Nowak was hired as an astronaut in 1996. It was a decade before she flew into space. During that time, she was passed over again and again. Somewhere along the line during those disappointing years, I think she became brittle. She finally flew, landed and then was sent to the back of the astronaut line again. My guess is that her personal life started to become unglued from the accumulated strain, and she finally cracked.

But why did Nowak have to endure 10 years of scrutiny and constant competition with her fellow astronauts before she got to fly? The fact is, there are too many astronauts (more than 125) and not enough opportunities to fly. The NASA inspector general said the same thing in a 2003 report. Yet the astronaut office hired 11 more astronauts in 2004. Last year, the shuttle flew three times, carrying just seven astronauts per flight. Its replacement vehicle, which is under design now, will carry at most six astronauts.

Does it make sense to have this many overachievers all walking on eggs, vying for such a limited number of slots? Only in a dysfunctional bureaucracy like NASA's astronaut office, which keeps hiring more astronauts than it needs.

As a training manager, I was aware that many astronauts felt as if they were powerless, stressed-out peons within their own organization. I observed their daily competition with one another to get a seat into space. In many cases, this trial by fire changed enthusiastic young astronauts into bureaucratic combatants with warped personalities and shaken confidence.

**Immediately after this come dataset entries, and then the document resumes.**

Computed values

HSE06 hybrid DFT run on C3H9AsN6O4 (P-1), (010) surface, ending in H over N, from the bulk band edges finished: electron affinity = 1.0 eV
r2SCAN+rVV10 run on Ge4SeS3 (P-1), (-112) surface, ending in 2 S over Se, from the bulk band edges finished: electron affinity = 4.2 eV
HSE06 hybrid DFT run on monoclinic TiGe2O6 (11-1) surface (C2/c), terminated by O over Ge, from the bulk band edges finished: electron affinity = 4.3 eV
HSE06 hybrid DFT run on Cd2TeSe (R3m), (01-18) surface, ending in Cd2TeSe over Cd2TeSe, from the bulk band edges finished: electron affinity = 4.7 eV
HSE06 hybrid DFT run on orthorhombic Bi2O6Se (011) surface (Ccce), terminated by O over Bi, from the bulk band edges finished: electron affinity = 3.7 eV
HSE06 hybrid DFT run on orthorhombic silver copper sulfide (001) surface (Pnma), terminated by S over Ag, from the bulk band edges finished: electron affinity = 4.7 eV
HSE06 hybrid DFT run on KBaAsO4 (Pnma), (100) surface, ending in Ba (out of BaO) over O (out of BaO), K, O, 2 O, As, As, 2 O, O, K, BaO, BaO and K, from the bulk band edges finished: electron affinity = -0.5 eV
r2SCAN meta-GGA run on monoclinic In2Cu2Se3S (20-1) surface (C2), terminated by Cu over S, from the bulk band edges finished: electron affinity = 5.0 eV
HSE06 hybrid DFT run on VF5 (Pnma), (001) surface, ending in half a plane of F over F, from the bulk band edges finished: electron affinity = 7.2 eV
r2SCAN meta-GGA run on tetragonal RuSrO4 (112) surface (I41/a), terminated by O over O, from the bulk band edges finished: electron affinity = 4.6 eV
HSE06 hybrid DFT run on monoclinic GaIn7O12 (110) surface (C2/c), terminated by InO2 over In2O2, from the bulk band edges finished: electron affinity = 4.2 eV
HSE06 hybrid DFT run on tetragonal Zn2CdMgTe4 (110) surface (I-42m), terminated by Zn2Te2 over MgCdTe2, from the bulk band edges finished: electron affinity = 3.7 eV
HSE06 hybrid DFT run on Cu2MnGeS4 (Pmn21), (110) surface, ending in MnS over CuS, from the bulk band edges finished: electron affinity = 3.6 eV
r2SCAN meta-GGA run on ZnAu2F8 (P21/c), (001) surface, ending in F over F and Au, from the bulk band edges finished: electron affinity = 7.0 eV
r2SCAN meta-GGA run on R-niobium pentoxide (100) surface, terminated by O over NbO, from the bulk band edges finished: electron affinity = 4.5 eV [experimental value: Nb2O5 (phase not stated): electron affinity 4.25 eV (from conduction band minimum versus vacuum)]
HSE06 hybrid DFT run on trigonal CrYSeO6 (10-12) surface (P-31c), terminated by O over 2 O, O, CrSe and 2 O, from the bulk band edges finished: electron affinity = 3.8 eV
HSE06 hybrid DFT run on monoclinic MnF5 (011) surface (P21), terminated by F over F and F, from the bulk band edges (remark: The electron affinity lies outside the usual range, so it may be wrong) finished: electron affinity = 9.2 eV
HSE06 hybrid DFT run on rhombohedral Zr3Tl2OF12 (01-12) surface (R-3m), terminated by 2 F over Zr, F, TlF2 and 3 F, from the bulk band edges finished: electron affinity = 3.0 eV
HSE06 hybrid DFT run on SiTe (Cmc21), (010) surface, ending in Te over Si, from the bulk band edges finished: electron affinity = 3.9 eV
HSE06 hybrid DFT run on orthorhombic CuBSeS (110) surface (I212121), terminated by S over CuB, from the bulk band edges finished: electron affinity = 3.1 eV
r2SCAN+U run on La3VO6 (Cmc21), (221) surface, ending in 2 O over O and LaVO2, from the bulk band edges finished: electron affinity = 1.7 eV
HSE06 hybrid DFT run on Ba2InNbO6 (Fm-3m), (100) surface, ending in O over 2 Ba, from the bulk band edges finished: electron affinity = -0.2 eV
HSE06 hybrid DFT run on orthorhombic ZrLa2S5 (100) surface (Pnma), terminated by ZrS over 2 S, from the bulk band edges finished: electron affinity = 4.0 eV
HSE06 hybrid DFT run on rhombohedral SrBaSeS (10-14) surface (R3m), terminated by SrBaSeS over SrBaSeS, from the bulk band edges finished: electron affinity = 2.0 eV
r2SCAN meta-GGA run on orthorhombic BaNO3Cl (100) surface (Pnma), terminated by Ba over O, from the bulk band edges finished: electron affinity = 4.0 eV
HSE06 hybrid DFT run on alpha-niobium dioxide (100) surface (I41/a), terminated by O over O and Nb, from the bulk band edges finished: electron affinity = 3.5 eV
r2SCAN meta-GGA run on Sr2NbO3N (Cmcm), (001) surface, ending in half a plane of ON over Sr2NbO2, from the bulk band edges finished: electron affinity = 4.0 eV
HSE06 hybrid DFT run on BaCuSi2P3 (P21/m), (10-2) surface, ending in BaCu over Si2P, from the bulk band edges finished: electron affinity = 3.0 eV
r2SCAN+U run on InV2O6 (C2), (010) surface, ending in V over 2 O, from the bulk band edges finished: electron affinity = 7.0 eV
HSE06 hybrid DFT run on orthorhombic strontium pyrotantalate (010) surface (Cmcm), terminated by Sr over 2 O, from the bulk band edges finished: electron affinity = 3.0 eV
r2SCAN meta-GGA run on tetragonal Ta2La2SrN6 (001) surface (I4/mmm), terminated by half a plane of Sr over 2 N, from the bulk band edges (remark: The ionisation energy lies outside the usual range, so it may be wrong) finished: electron affinity = 0.9 eV
r2SCAN meta-GGA run on monoclinic Ba2CuB2O6 (001) surface (C2/m), terminated by Ba over 2 O, from the bulk band edges finished: electron affinity = 2.0 eV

For a long time, I also have been aware of the corrosive resentment many NASA engineers and scientists feel toward the astronauts. The astronauts have a sense of entitlement, and what they want, they get, or so it seems. For instance, I was in a meeting once in which an astronaut who only had a few years of NASA experience constantly interrupted and belittled a 20-year space engineering veteran. That's the kind of thing that fuels discontent.

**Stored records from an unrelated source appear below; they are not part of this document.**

Calculated properties

According to DFT-PBEsol, BaMgZnGa2 [I-4m2] has an elastic stiffness constant C$_{33}$ of 78.20 GPa, an elastic stiffness constant C$_{44}$ of 38.36 GPa, a polycrystalline Poisson's ratio ν (Hill average) of 0.219, a longitudinal wave velocity of the polycrystalline aggregate of 4.135 km s⁻¹, a polycrystalline shear wave velocity of 2.480 km s⁻¹ and a θ$_{D}$^el of 287.2 K.

According to DFT-PBEsol, Zr$_{2}$Nb$_{2}$Cu [I4/mmm] has an elastic stiffness constant C$_{33}$ of 159.0 GPa, an elastic stiffness constant C$_{44}$ of 44.11 GPa, a direction-averaged Drude plasma frequency of 4.631 eV, an intraband plasma frequency ω$_{p}$ (E ∥ ab) of 5.160 eV, a Drude ħω_p (c-axis component) of 3.330 eV and a direction-averaged ρλ of 9.146 10⁻¹⁶ Ω m².

At the DFT-PBEsol level, CaTi$_{2}$Ir$_{2}$ [I4/mmm] shows an elastic stiffness constant C$_{33}$ of 221.8 GPa, an elastic stiffness constant C$_{44}$ of 37.91 GPa, a direction-averaged Drude plasma frequency of 3.333 eV, an intraband plasma frequency ω$_{p}$ (E ∥ ab) of 3.139 eV, a Drude ħω_p (c-axis component) of 3.689 eV and a direction-averaged ρλ of 15.43 10⁻¹⁶ Ω m².

According to DFT-PBEsol, SrMgGaGe2 [I-4m2] has an elastic stiffness constant C$_{33}$ of 82.99 GPa, an elastic stiffness constant C$_{44}$ of 15.87 GPa, a direction-averaged Drude plasma frequency of 4.702 eV, an intraband plasma frequency ω$_{p}$ (E ∥ ab) of 3.329 eV, a Drude ħω_p (c-axis component) of 6.645 eV and a direction-averaged ρλ of 18.07 10⁻¹⁶ Ω m².

According to DFT-PBEsol, Ni$_{2}$In$_{2}$Sb [P$\bar{3}$m1] has an elastic stiffness constant C$_{33}$ of 161.8 GPa, an elastic stiffness constant C$_{44}$ of 33.74 GPa, a polycrystalline Poisson's ratio ν (Hill average) of 0.380, a longitudinal wave velocity of the polycrystalline aggregate of 3.997 km s⁻¹, a polycrystalline shear wave velocity of 1.758 km s⁻¹ and a θ$_{D}$^el of 226.4 K.

At the DFT-PBEsol level, Sn2Ge3SiN8 [R3m] shows an elastic stiffness constant C$_{33}$ of 443.4 GPa, an elastic stiffness constant C$_{44}$ of 119.2 GPa, a polycrystalline Poisson's ratio ν (Hill average) of 0.252, a hardness (Vickers, empirical estimate) of 19.40 GPa, a longitudinal wave velocity of the polycrystalline aggregate of 7.693 km s⁻¹ and a polycrystalline shear wave velocity of 4.427 km s⁻¹.

At the DFT-PBEsol level, Zr$_{2}$SnN [P6$_{3}$/mmc] shows an elastic stiffness constant C$_{33}$ of 262.6 GPa, an elastic stiffness constant C$_{44}$ of 95.13 GPa, a polycrystalline Poisson's ratio ν (Hill average) of 0.282, a longitudinal wave velocity of the polycrystalline aggregate of 5.730 km s⁻¹, a polycrystalline shear wave velocity of 3.155 km s⁻¹ and a θ$_{D}$^el of 408.2 K.

At the DFT-PBEsol level, HfCu2Si2 [I4/mmm] shows an elastic stiffness constant C$_{33}$ of 254.9 GPa, an elastic stiffness constant C$_{44}$ of 71.10 GPa, a direction-averaged Drude plasma frequency of 3.448 eV, an intraband plasma frequency ω$_{p}$ (E ∥ ab) of 3.624 eV, a Drude ħω_p (c-axis component) of 3.064 eV and a direction-averaged ρλ of 21.21 10⁻¹⁶ Ω m².

At the DFT-PBEsol level, ZrOTe [P4/nmm] shows an elastic stiffness constant C$_{33}$ of 36.52 GPa, an elastic stiffness constant C$_{44}$ of 17.45 GPa and a polycrystalline Poisson's ratio ν (Hill average) of 0.218.

At the DFT-PBEsol level, AlRhF6 [R-3] shows an elastic stiffness constant C$_{33}$ of 129.1 GPa, an elastic stiffness constant C$_{44}$ of 77.11 GPa, a polycrystalline Poisson's ratio ν (Hill average) of 0.137, a longitudinal wave velocity of the polycrystalline aggregate of 4.984 km s⁻¹, a polycrystalline shear wave velocity of 3.234 km s⁻¹ and a θ$_{D}$^el of 471.4 K.

At the DFT-PBEsol level, ordered Al$_{2}$SnTe$_{0.5}$S$_{0.5}$ [I$\bar{4}$] shows an elastic stiffness constant C$_{33}$ of 72.79 GPa, an elastic stiffness constant C$_{44}$ of 30.79 GPa, a polycrystalline Poisson's ratio ν (Hill average) of 0.292, a longitudinal wave velocity of the polycrystalline aggregate of 4.622 km s⁻¹, a polycrystalline shear wave velocity of 2.505 km s⁻¹ and a θ$_{D}$^el of 276.9 K.

At the DFT (LDA) level, MgZnSe2 [R-3m] shows an elastic stiffness constant C$_{33}$ of 140.2 GPa, an elastic stiffness constant C$_{44}$ of 48.99 GPa, a polycrystalline Poisson's ratio ν (Hill average) of 0.250, a longitudinal wave velocity of the polycrystalline aggregate of 5.117 km s⁻¹, a polycrystalline shear wave velocity of 2.955 km s⁻¹ and a θ$_{D}$^el of 365.3 K.

At the DFT-HSE06 level, BaIrRhC$_{2}$ [I$\bar{4}$m2] shows an elastic stiffness constant C$_{33}$ of 187.8 GPa, an elastic stiffness constant C$_{44}$ of 19.15 GPa, a polycrystalline Poisson's ratio ν (Hill average) of 0.312, a longitudinal wave velocity of the polycrystalline aggregate of 4.704 km s⁻¹, a polycrystalline shear wave velocity of 2.458 km s⁻¹ and a θ$_{D}$^el of 325.3 K.

According to optPBE-vdW, TaWRu$_{4}$Pt$_{2}$ [I4/mmm] has an elastic stiffness constant C$_{33}$ of 427.8 GPa, an elastic stiffness constant C$_{44}$ of 221.7 GPa, a polycrystalline Poisson's ratio ν (Hill average) of 0.250, a longitudinal wave velocity of the polycrystalline aggregate of 5.683 km s⁻¹, a polycrystalline shear wave velocity of 3.282 km s⁻¹ and a θ$_{D}$^el of 440.1 K.

According to DFT-PBEsol, CaZnSi [I4$_{1}$md] has an elastic stiffness constant C$_{33}$ of 151.8 GPa, an elastic stiffness constant C$_{44}$ of 40.40 GPa, a direction-averaged Drude plasma frequency of 3.604 eV, an intraband plasma frequency ω$_{p}$ (E ∥ ab) of 4.162 eV, a Drude ħω_p (c-axis component) of 2.078 eV and a direction-averaged ρλ of 18.49 10⁻¹⁶ Ω m².

According to DFT-HSE06, Nb$_{4}$Mo [I4/m] has an elastic stiffness constant C$_{33}$ of 292.3 GPa, an elastic stiffness constant C$_{44}$ of 9.67 GPa, a polycrystalline Poisson's ratio ν (Hill average) of 0.431, a longitudinal wave velocity of the polycrystalline aggregate of 5.097 km s⁻¹, a polycrystalline shear wave velocity of 1.772 km s⁻¹ and a θ$_{D}$^el of 231.9 K.

According to DFT-PBEsol, SrYAu$_{2}$Ga$_{2}$ [P$\bar{3}$m1] has an elastic stiffness constant C$_{33}$ of 84.02 GPa, an elastic stiffness constant C$_{44}$ of 27.19 GPa, a polycrystalline Poisson's ratio ν (Hill average) of 0.270, a longitudinal wave velocity of the polycrystalline aggregate of 3.668 km s⁻¹, a polycrystalline shear wave velocity of 2.060 km s⁻¹ and a θ$_{D}$^el of 242.3 K.

According to DFT-PBEsol, YHfAl$_{6}$ [P$\bar{6}$m2] has an elastic stiffness constant C$_{33}$ of 168.2 GPa, an elastic stiffness constant C$_{44}$ of 82.15 GPa, a polycrystalline Poisson's ratio ν (Hill average) of 0.275, a longitudinal wave velocity of the polycrystalline aggregate of 5.639 km s⁻¹, a polycrystalline shear wave velocity of 3.140 km s⁻¹ and a θ$_{D}$^el of 398.6 K.

According to DFT-PBEsol, Ti$_{4}$VIr$_{3}$ [I4/mmm] has an elastic stiffness constant C$_{33}$ of 378.2 GPa, an elastic stiffness constant C$_{44}$ of 84.50 GPa, a polycrystalline Poisson's ratio ν (Hill average) of 0.329, a longitudinal wave velocity of the polycrystalline aggregate of 5.402 km s⁻¹, a polycrystalline shear wave velocity of 2.724 km s⁻¹ and a θ$_{D}$^el of 374.0 K.

At the DFT-PBEsol level, VHfNbC$_{3}$ [P$\bar{3}$m1] shows an elastic stiffness constant C$_{33}$ of 524.7 GPa, an elastic stiffness constant C$_{44}$ of 231.8 GPa, a polycrystalline Poisson's ratio ν (Hill average) of 0.214, a longitudinal wave velocity of the polycrystalline aggregate of 7.803 km s⁻¹, a polycrystalline shear wave velocity of 4.708 km s⁻¹ and a θ$_{D}$^el of 704.8 K.

According to DFT-HSE06, Ti$_{4}$NiGaC$_{2}$ [P$\bar{6}$m2] has an elastic stiffness constant C$_{33}$ of 278.9 GPa, an elastic stiffness constant C$_{44}$ of 86.34 GPa, a polycrystalline Poisson's ratio ν (Hill average) of 0.258, a longitudinal wave velocity of the polycrystalline aggregate of 7.341 km s⁻¹, a polycrystalline shear wave velocity of 4.193 km s⁻¹ and a θ$_{D}$^el of 593.8 K.

According to BLYP, KAgTiF$_{6}$ [P312] has an elastic stiffness constant C$_{33}$ of 24.13 GPa, an elastic stiffness constant C$_{44}$ of 10.60 GPa, a polycrystalline Poisson's ratio ν (Hill average) of 0.327, a longitudinal wave velocity of the polycrystalline aggregate of 3.567 km s⁻¹, a polycrystalline shear wave velocity of 1.808 km s⁻¹ and a θ$_{D}$^el of 228.1 K.

According to DFT-PBEsol, HfZn$_{3}$Ga$_{3}$ [R$\bar{3}$m] has an elastic stiffness constant C$_{33}$ of 156.9 GPa, an elastic stiffness constant C$_{44}$ of 36.71 GPa, a polycrystalline Poisson's ratio ν (Hill average) of 0.259, a longitudinal wave velocity of the polycrystalline aggregate of 4.441 km s⁻¹, a polycrystalline shear wave velocity of 2.534 km s⁻¹ and a θ$_{D}$^el of 323.4 K.

According to DFT-PBEsol, CaSnWO6 [P312] has an elastic stiffness constant C$_{33}$ of 100.3 GPa, an elastic stiffness constant C$_{44}$ of 39.69 GPa, a polycrystalline Poisson's ratio ν (Hill average) of 0.301, a longitudinal wave velocity of the polycrystalline aggregate of 5.169 km s⁻¹, a polycrystalline shear wave velocity of 2.757 km s⁻¹ and a θ$_{D}$^el of 387.0 K.

At the DFT-PBEsol level, CaPdO$_{3}$ [R$\bar{3}$] shows an elastic stiffness constant C$_{33}$ of 180.8 GPa, an elastic stiffness constant C$_{44}$ of 64.26 GPa, a polycrystalline Poisson's ratio ν (Hill average) of 0.346, a longitudinal wave velocity of the polycrystalline aggregate of 6.313 km s⁻¹, a polycrystalline shear wave velocity of 3.063 km s⁻¹ and a θ$_{D}$^el of 442.6 K.

According to DFT-PBEsol, Sr2Au [I4/mcm] has an elastic stiffness constant C$_{33}$ of 43.82 GPa, an elastic stiffness constant C$_{44}$ of 9.03 GPa, a direction-averaged Drude plasma frequency of 3.435 eV, an intraband plasma frequency ω$_{p}$ (E ∥ ab) of 3.347 eV, a Drude ħω_p (c-axis component) of 3.605 eV and a direction-averaged ρλ of 18.58 10⁻¹⁶ Ω m².

According to DFT-PBEsol, Nb3Ru2Mo2 [R-3m] has an elastic stiffness constant C$_{33}$ of 366.2 GPa, an elastic stiffness constant C$_{44}$ of 103.3 GPa, a polycrystalline Poisson's ratio ν (Hill average) of 0.324, a longitudinal wave velocity of the polycrystalline aggregate of 6.090 km s⁻¹, a polycrystalline shear wave velocity of 3.110 km s⁻¹ and a θ$_{D}$^el of 415.2 K.

At the DFT-PBEsol level, Hf$_{3}$TaC$_{4}$ [P4/mmm] shows an elastic stiffness constant C$_{33}$ of 599.7 GPa, an elastic stiffness constant C$_{44}$ of 190.3 GPa, a polycrystalline Poisson's ratio ν (Hill average) of 0.195, a longitudinal wave velocity of the polycrystalline aggregate of 6.407 km s⁻¹, a polycrystalline shear wave velocity of 3.944 km s⁻¹ and a θ$_{D}$^el of 568.2 K.

According to DFT-PBEsol, Nb5MoCN5 [P3m1] has an elastic stiffness constant C$_{33}$ of 796.2 GPa, an elastic stiffness constant C$_{44}$ of 195.4 GPa, a polycrystalline Poisson's ratio ν (Hill average) of 0.234, a longitudinal wave velocity of the polycrystalline aggregate of 8.621 km s⁻¹, a polycrystalline shear wave velocity of 5.078 km s⁻¹ and a θ$_{D}$^el of 762.1 K.

At the rVV10 level, TaZrMoS$_{6}$ [P3m1] shows an elastic stiffness constant C$_{33}$ of 52.06 GPa, an elastic stiffness constant C$_{44}$ of 8.99 GPa and a polycrystalline Poisson's ratio ν (Hill average) of 0.288.

According to DFT-PBEsol, LuRu$_{2}$Ga$_{2}$B [P4/mmm] has an elastic stiffness constant C$_{33}$ of 293.7 GPa, an elastic stiffness constant C$_{44}$ of 54.30 GPa, a direction-averaged Drude plasma frequency of 3.456 eV, an intraband plasma frequency ω$_{p}$ (E ∥ ab) of 3.423 eV, a Drude ħω_p (c-axis component) of 3.521 eV and a direction-averaged ρλ of 21.74 10⁻¹⁶ Ω m².

According to HSE12s, Sr3CaCl8 [I4/mmm] has an elastic stiffness constant C$_{33}$ of 77.01 GPa, an elastic stiffness constant C$_{44}$ of 8.35 GPa, a polycrystalline Poisson's ratio ν (Hill average) of 0.337, a longitudinal wave velocity of the polycrystalline aggregate of 4.382 km s⁻¹, a polycrystalline shear wave velocity of 2.172 km s⁻¹ and a θ$_{D}$^el of 240.2 K.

My suggestion to lessen the pressure on the astronauts and also to decrease the resentment others in the agency feel toward them is to reorganize their office, first by shrinking it. There are two types of astronauts — pilots and mission specialists. The latter are more or less like flight engineers who are generalists. They operate robotics, perform experiments and go on spacewalks. They make up the bulk of the astronaut corps, and we just don't need so many. They should be offered other jobs within the agency. There would remain just a small, core group confident that they will fly.

The remaining seats on shuttle flights should then be opened up to the top tier of space scientists and engineers in the country from outside NASA. Right now, the only Americans allowed to fly aboard our spacecraft are the employees of the astronaut office, who live in a closed community with little outside influence. That is just not right, nor is it healthy.

To bring in the best of the best from outside the agency to fly would not only result in better science and engineering, it would also inject a constant stream of fresh air into a program that, as the Nowak tragedy reveals, is very much in need of it.